Abstract. \(\rho\) Ophiuchii is a group of five B-stars, embedded in a nearby molecular cloud: Ophiuchus, at a distance of \(\sim\) 119 pc. A “bubble”-like structure is found in dust thermal emission around \(\rho\) Oph. The circular structure on the H\(\alpha\) map further indicates that this bubble is physically connected to the source at the center. The goal of this paper is to estimate the impact of feedback from these embedded B-stars on the molecular cloud, by comparing the energy associated with the material entrained in the bubble to the total turbulent energy of the cloud.
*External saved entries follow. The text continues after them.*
Cu 2.514 2.903 8.573
Cu 5.029 2.903 8.573
Cu 7.543 2.903 8.573
Cu -1.257 5.081 8.573
Cu 1.257 5.081 8.573
Cu 3.772 5.081 8.573
Cu 6.286 5.081 8.573
Cu -2.514 7.258 8.573
Cu 0 7.258 8.573
Cu 2.514 7.258 8.573
Cu 5.029 7.258 8.573
Cu 5.056 0 10.625
Cu 1.241 2.188 10.623
Cu 3.77 2.169 10.635
Cu 6.295 2.17 10.642
Cu 8.793 2.186 10.637
Cu 5.019 4.328 10.648
Cu 7.536 4.347 10.642
Cu -1.251 6.532 10.632
Cu 6.28 6.505 10.619
Cu -2.51 8.705 10.611
Cu 5.028 8.702 10.623
Cu 2.504 4.348 10.658
Cu -0.011 4.366 10.653
Cu 1.267 6.532 10.657
Cu 3.773 6.512 10.651
Cu 2.534 8.704 10.652
Cu -3.759 7.927 12.63
Cu -1.207 8.025 12.649
Cu -0.04 1.437 12.675
Cu 7.556 1.443 12.739
Cu 2.458 1.455 12.652
Cu 5.036 1.465 12.702
Cu -1.28 3.642 12.744
Cu 1.197 3.642 12.739
Cu 3.722 3.591 12.748
Cu 6.285 3.601 12.738
Cu 5.036 5.726 12.723
Cu -2.49 5.799 12.69
Cu 0.017 5.85 12.743
Cu 3.812 7.924 12.729
Cu 1.314 7.997 12.743
Cu 2.517 5.78 12.762
Cu 1.152 0.583 14.642
Cu 3.658 0.89 14.697
Cu -2.357 7.337 14.657
Cu 8.769 0.563 14.797
Cu 6.241 0.821 14.816
Cu -0.123 2.788 14.808
Cu 2.287 2.875 14.821
Cu 7.543 2.867 14.847
Cu 4.979 2.963 14.817
Cu 6.466 5.043 14.801
Cu -1.158 5.152 14.814
Cu 5.183 7.063 14.78
Cu 0.072 7.435 14.824
Cu 3.758 5 14.86
Cu 1.232 5.114 14.882
Cu 2.59 7.188 14.864
Re 4.165 0.27 17.085
Re 1.472 1.053 17.088
Re 8.77 1.718 17.085
Re 6.088 2.333 17.087
Re 3.427 3.024 17.094
Re 0.683 3.689 17.097
Re -2.083 4.329 17.084
Re 5.264 5.039 17.084
Re 2.58 5.705 17.126
Re -0.146 6.301 17.104
Re -2.895 7.003 17.087
Re 4.465 7.772 17.098
Re 1.796 8.366 17.086
Re -0.11 0.574 19.182
Re 7.235 1.225 19.189
Re 4.52 1.877 19.185
Re 1.82 2.572 19.188
Re -0.896 3.249 19.191
Re 6.438 3.908 19.188
Re 3.742 4.575 19.205
Re 1.034 5.248 19.208
Re -1.691 5.92 19.185
Re 5.661 6.596 19.187
Re 2.972 7.263 19.206
Re 0.263 7.915 19.19
Re -2.448 8.591 19.172
Re 4.132 0.333 21.498
Re 1.425 1.006 21.502
Re 8.785 1.673 21.519
Re 6.062 2.332 21.515
Re 3.347 3.01 21.519
Re 0.646 3.704 21.522
Re -2.069 4.355 21.517
Re 5.277 5.007 21.525
Re 2.586 5.701 21.534
Re -0.126 6.375 21.516
Re -2.833 7.028 21.501
Re 4.535 7.695 21.521
Re 1.828 8.372 21.521
Re -0.097 0.544 23.623
Re 7.248 1.252 23.623
Re 4.48 1.89 23.608
Re 1.739 2.559 23.614
Re -0.919 3.247 23.62
Re 6.453 3.861 23.622
Re 3.693 4.532 23.619
Re 1.004 5.312 23.622
Re -1.657 5.921 23.62
Re 5.731 6.518 23.609
Re 3.032 7.294 23.62
Re 0.282 7.987 23.602
Re -2.443 8.584 23.581
Cu 3.943 0.446 25.823
Cu -2.45 7.086 25.843
Cu 6.335 0.397 25.891
Cu 8.761 0.508 25.906
Cu 1.409 0.555 25.85
Cu 0.184 2.59 25.888
Cu 2.885 2.676 25.887
Cu 7.689 2.692 25.861
Cu 5.301 2.765 25.9
Cu -1.072 4.742 25.889
Cu 6.46 4.998 25.913
Cu 0.071 6.836 25.879
Cu 5.013 7.197 25.934
Cu 1.509 4.655 26.002
Cu 2.502 6.912 26.044
Cu 4.023 4.959 26.071
Cu -2.375 8.486 27.945
Cu 3.975 1.913 27.969
Cu 6.453 1.909 27.963
Cu -1.115 1.951 27.97
Cu 1.447 1.964 27.959
Cu 0.133 4.089 28.002
Cu 5.214 4.115 28.036
Cu 7.673 4.112 27.968
Cu -1.172 6.269 27.961
Cu 6.389 6.341 27.981
Cu 0.126 8.415 27.962
Cu -4.894 8.538 27.986
Cu 2.632 8.46 28.014
Cu 2.711 4.098 28.053
Cu 1.348 6.237 28.054
Cu 3.902 6.333 28.078
Cu 2.666 1.206 30.049
Cu -1.125 7.732 30.049
Cu 0.152 1.225 30.059
Cu 5.182 1.187 30.053
Cu 7.692 1.205 30.064
Cu -1.124 3.383 30.064
Cu 1.4 3.385 30.072
Cu 3.929 3.366 30.084
Cu 6.436 3.366 30.07
Cu -2.391 5.559 30.055
Cu 0.114 5.553 30.08
Cu 2.651 5.558 30.096
Cu 5.172 5.561 30.085
Cu 1.393 7.73 30.074
Cu -3.631 7.752 30.057
Cu 3.919 7.758 30.088
Cu 1.399 0.472 32.134
Cu 3.913 0.472 32.134
Cu 6.427 0.472 32.134
Cu 8.942 0.472 32.134
Cu 0.142 2.65 32.134
Cu 2.656 2.65 32.134
Cu 5.17 2.65 32.134
Cu 7.685 2.65 32.134
Cu -1.116 4.827 32.134
Cu 1.399 4.827 32.134
Cu 3.913 4.827 32.134
Cu 6.427 4.827 32.134
Cu -2.373 7.005 32.134
Cu 0.142 7.005 32.134
Cu 2.656 7.005 32.134
Cu 5.17 7.005 32.134
Cu 1.399 1.924 34.207
Cu 3.913 1.924 34.207
Cu 6.427 1.924 34.207
Cu 8.942 1.924 34.207
Cu 0.142 4.101 34.207
Cu 2.656 4.101 34.207
Cu 5.17 4.101 34.207
Cu 7.685 4.101 34.207
Cu -1.116 6.279 34.207
Cu 1.399 6.279 34.207
Cu 3.913 6.279 34.207
Cu 6.427 6.279 34.207
Cu -2.373 8.456 34.207
Cu 0.142 8.456 34.207
Cu 2.656 8.456 34.207
Cu 5.17 8.456 34.207

The stack (Cu159Re52), relaxed in r2SCAN under constraints:
211
Lattice="10.0573 0 0 -5.0287 8.7099 0 0 0 41" pbc="T T F"
Cu 0 1.452 6.5
Cu 2.514 1.452 6.5
Cu 5.029 1.452 6.5
Cu 7.543 1.452 6.5
Cu -1.257 3.629 6.5
Cu 1.257 3.629 6.5
Cu 3.772 3.629 6.5
Cu 6.286 3.629 6.5
Cu -2.514 5.807 6.5
Cu 0 5.807 6.5
Cu 2.514 5.807 6.5
Cu 5.029 5.807 6.5
Cu -3.772 7.984 6.5
Cu -1.257 7.984 6.5
Cu 1.257 7.984 6.5
Cu 3.772 7.984 6.5
Cu 1.257 0.726 8.573
Cu 3.772 0.726 8.573
Cu 6.286 0.726 8.573
Cu 8.8 0.726 8.573
Cu 0 2.903 8.573
Cu 2.514 2.903 8.573
Cu 5.029 2.903 8.573
Cu 7.543 2.903 8.573
Cu -1.257 5.081 8.573
Cu 1.257 5.081 8.573
Cu 3.772 5.081 8.573
Cu 6.286 5.081 8.573
Cu -2.514 7.258 8.573
Cu 0 7.258 8.573
Cu 2.514 7.258 8.573
Cu 5.029 7.258 8.573
Cu 2.518 0.008 10.636
Cu 1.249 2.189 10.641
Cu 3.758 2.188 10.635
Cu 6.276 2.163 10.641
Cu 8.789 2.155 10.64
Cu -0.013 4.345 10.636
Cu 5.028 4.349 10.647
Cu 7.535 4.329 10.633
Cu 2.512 4.361 10.642
Cu -3.76 6.521 10.641
Cu -1.259 6.525 10.631
Cu 1.26 6.525 10.631
Cu 3.792 6.528 10.634
Cu -5.009 8.702 10.641
Cu 0.001 8.706 10.632
Cu 2.525 8.693 10.635
Cu -0.001 1.439 12.703
Cu 4.955 1.445 12.699
Cu 7.489 1.398 12.729
Cu 2.471 1.477 12.714
Cu -1.27 3.561 12.712
Cu 6.258 3.582 12.73
Cu 1.248 3.683 12.729
Cu 3.753 3.657 12.73
Cu -2.483 5.728 12.697
Cu 0.005 5.815 12.692
Cu 5.072 5.789 12.729
Cu 2.556 5.854 12.697
Cu -3.708 7.945 12.728
Cu -1.242 7.958 12.693
Cu 1.239 7.966 12.692
Cu 3.826 7.99 12.711
Cu 3.543 0.584 14.745
Cu -1.034 4.934 14.742
Cu 2.522 7.506 14.742
Cu 1.182 0.633 14.78
Cu 5.955 0.632 14.762
Cu 8.769 0.819 14.78
Cu 7.482 2.819 14.793
Cu 0.106 2.866 14.78
Cu 4.9 2.863 14.832
Cu 2.483 2.975 14.795
Cu 6.369 4.968 14.831
Cu 3.814 5.188 14.831
Cu 1.356 5.395 14.761
Cu -2.284 6.996 14.76
Cu 5.119 7.228 14.793
Re 0.002 7.246 16.859
Re 7.044 0.536 17.02
Re 4.324 1.243 17.043
Re 1.552 1.889 17.024
Re -1.171 2.557 17.022
Re 0.725 4.5 17.017
Re -1.993 5.283 17.041
Re 2.701 6.502 17.041
Re -2.74 7.989 17.017
Re 4.645 8.575 17.022
Re 6.207 3.246 17.06
Re 3.49 3.867 17.06
Re 5.389 5.911 17.059
Re 5.422 0.074 19.081
Re 2.723 0.779 19.126
Re -0.003 1.437 19.118
Re 7.345 2.095 19.138
Re 1.923 3.457 19.133
Re -0.794 4.128 19.123
Re 6.572 4.794 19.148
Re 3.863 5.455 19.146
Re 1.132 6.134 19.075
Re -1.532 6.821 19.075
Re -4.246 7.473 19.136
Re 3.094 8.119 19.126
Re 4.648 2.776 19.153
Re 1.543 1.891 21.446
Re -1.16 2.546 21.445
Re 0.774 4.569 21.421
Re -1.926 5.241 21.438
Re 2.7 6.567 21.438
Re -0.011 7.249 21.439
Re -2.706 7.929 21.444
Re 6.942 0.531 21.451
Re 4.257 1.23 21.454
Re 6.207 3.214 21.466
Re 3.493 3.898 21.454
Re 5.429 5.898 21.459
Re 4.629 8.58 21.452
Re 5.331 0.08 23.543
Re 2.673 0.815 23.549
Re 7.396 2.031 23.546
Re 1.944 3.492 23.525
Re -0.754 4.089 23.519
Re 1.12 6.126 23.521
Re -4.255 7.474 23.55
Re 0.018 1.415 23.559
Re 4.674 2.848 23.555
Re 6.628 4.785 23.558
Re 3.883 5.497 23.558
Re -1.59 6.792 23.552
Re 3.074 8.092 23.551
Cu 0.752 4.597 25.742
Cu 0.797 0.214 25.809
Cu 1.961 2.281 25.808
Cu -0.599 2.564 25.797
Cu 3.175 4.45 25.806
Cu -1.836 4.712 25.8
Cu -3.052 6.746 25.809
Cu -0.321 6.796 25.798
Cu 2.138 6.819 25.806
Cu 4.511 6.832 25.803
Cu 3.376 0.071 25.874
Cu 8.386 0.429 25.858
Cu 6.898 2.607 25.938
Cu 5.565 4.615 25.865
Cu 5.976 0.308 25.959
Cu 4.438 2.247 25.976
Cu 0.693 1.697 27.887
Cu 8.265 1.751 27.934
Cu 1.977 3.837 27.89
Cu 4.491 3.842 27.948
Cu -0.525 3.921 27.885
Cu 0.8 6.047 27.887
Cu 3.292 6.013 27.885
Cu -1.734 6.104 27.885
Cu 5.775 6.07 27.909
Cu -3.027 8.225 27.912
Cu -0.451 8.23 27.946
Cu 4.527 8.234 27.906
Cu 3.211 1.651 27.971
Cu 5.78 1.709 28.011
Cu 7.019 3.952 27.954
Cu 2.072 8.218 27.958
Cu -0.521 0.969 29.989
Cu 1.979 0.967 30.004
Cu 4.513 0.968 30.02
Cu 7.041 0.965 30.018
Cu 0.736 3.148 29.979
Cu 3.25 3.141 30.003
Cu -1.766 3.163 29.998
Cu 5.781 3.16 30.02
Cu -0.5 5.335 29.978
Cu 2.014 5.313 29.979
Cu 4.528 5.32 29.992
Cu -3.012 5.35 30
Cu -4.281 7.504 29.994
Cu -1.762 7.514 29.991
Cu 0.763 7.493 30.001
Cu 3.278 7.483 30
Cu 0.749 0.239 32.063
Cu 3.263 0.239 32.063
Cu 5.778 0.239 32.063
Cu 8.292 0.239 32.063
Cu -0.508 2.416 32.063
Cu 2.006 2.416 32.063
Cu 4.52 2.416 32.063
Cu 7.035 2.416 32.063
Cu -1.765 4.594 32.063
Cu 0.749 4.594 32.063
Cu 3.263 4.594 32.063
Cu 5.778 4.594 32.063
Cu -3.023 6.771 32.063
Cu -0.508 6.771 32.063
Cu 2.006 6.771 32.063
Cu 4.52 6.771 32.063
Cu 0.749 1.691 34.136
Cu 3.263 1.691 34.136
Cu 5.778 1.691 34.136
Cu 8.292 1.691 34.136
Cu -0.508 3.868 34.136
Cu 2.006 3.868 34.136
Cu 4.52 3.868 34.136
Cu 7.035 3.868 34.136
Cu -1.765 6.045 34.136
Cu 0.749 6.045 34.136
Cu 3.263 6.045 34.136
Cu 5.778 6.045 34.136
Cu -3.023 8.223 34.136
Cu -0.508 8.223 34.136
Cu 2.006 8.223 34.136
Cu 4.52 8.223 34.136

In this paper, we combine data from the COMPLETE Survey, which includes \(^{12}\)CO (1-0) and \(^{13}\)CO (1-0) molecular line emission from FCRAO, an extinction map derived from 2MASS near-infrared data using the NICER algorithm, and far-infrared data from IRIS (60/100 \(\mu\)m) with data from the Herschel Science Archive (PACS 100/160 \(\mu\)m and SPIRE 250/350/500 \(\mu\)m). With the wealth of data tracing different components of the cloud, we try to determine the best strategy to derive physical properties and to estimate the energy budget in the shell and in the cloud. We also experiment with the hierarchical Bayesian-fitting technique introduced by Kelly et al. (2012) in an effort to eliminate the bias in the derived column densities and/or temperatures induced by noise in the far-IR data. We find that the energy entrained in the bubble is \(\sim\) 12 % of the total turbulent energy of the Ophiuchus molecular cloud. This fraction is similar to the numberArce et al. (2011) give for the Perseus molecular cloud, and it suggests the non-negligible role of B-stars in driving the turbulence in clouds. We expect that a complete survey of “bubbles” in the Ophiuchus cloud will reveal the importance of B-star winds in molecular clouds.